Task objective:
Set down all of the data again, character for character.

Data segment:
|---|

Experimentally, Ga2Te5 (I4/m) has a smallest direct gap of 1.36 eV (film, optical absorption corrected for scattering). According to TASK, digallium pentatelluride (Ga$_{2}$Te$_{5}$) [I4/m] (uniaxially strained by +2.25% along [100]) has a calculated energy gap of 1.8 eV.

According to r2SCANh, NaBC [P6$_{3}$/mmc] (+1.5% equibiaxial strain in (0001)) has a calculated energy gap of 2.1 eV.

According to HSE12s, Al$_{2}$AsBi [I$\bar{4}$2d] (in the Ga$_{2}$AsBi lattice) has a calculated energy gap of 1.4 eV.

At the DFT-PBEsol level, 1T-manganese diselenide [P$\bar{3}$m1] shows a calculated energy gap of 0.0 eV.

|---|

Answer to this problem:
Experimentally, Ga2Te5 (I4/m) has a smallest direct gap of 1.36 eV (film, optical absorption corrected for scattering). According to TASK, digallium pentatelluride (Ga$_{2}$Te$_{5}$) [I4/m] (uniaxially strained by +2.25% along [100]) has a calculated energy gap of 1.8 eV.

According to r2SCANh, NaBC [P6$_{3}$/mmc] (+1.5% equibiaxial strain in (0001)) has a calculated energy gap of 2.1 eV.

According to HSE12s, Al$_{2}$AsBi [I$\bar{4}$2d] (in the Ga$_{2}$AsBi lattice) has a calculated energy gap of 1.4 eV.

At the DFT-PBEsol level, 1T-manganese diselenide [P$\bar{3}$m1] shows a calculated energy gap of 0.0 eV.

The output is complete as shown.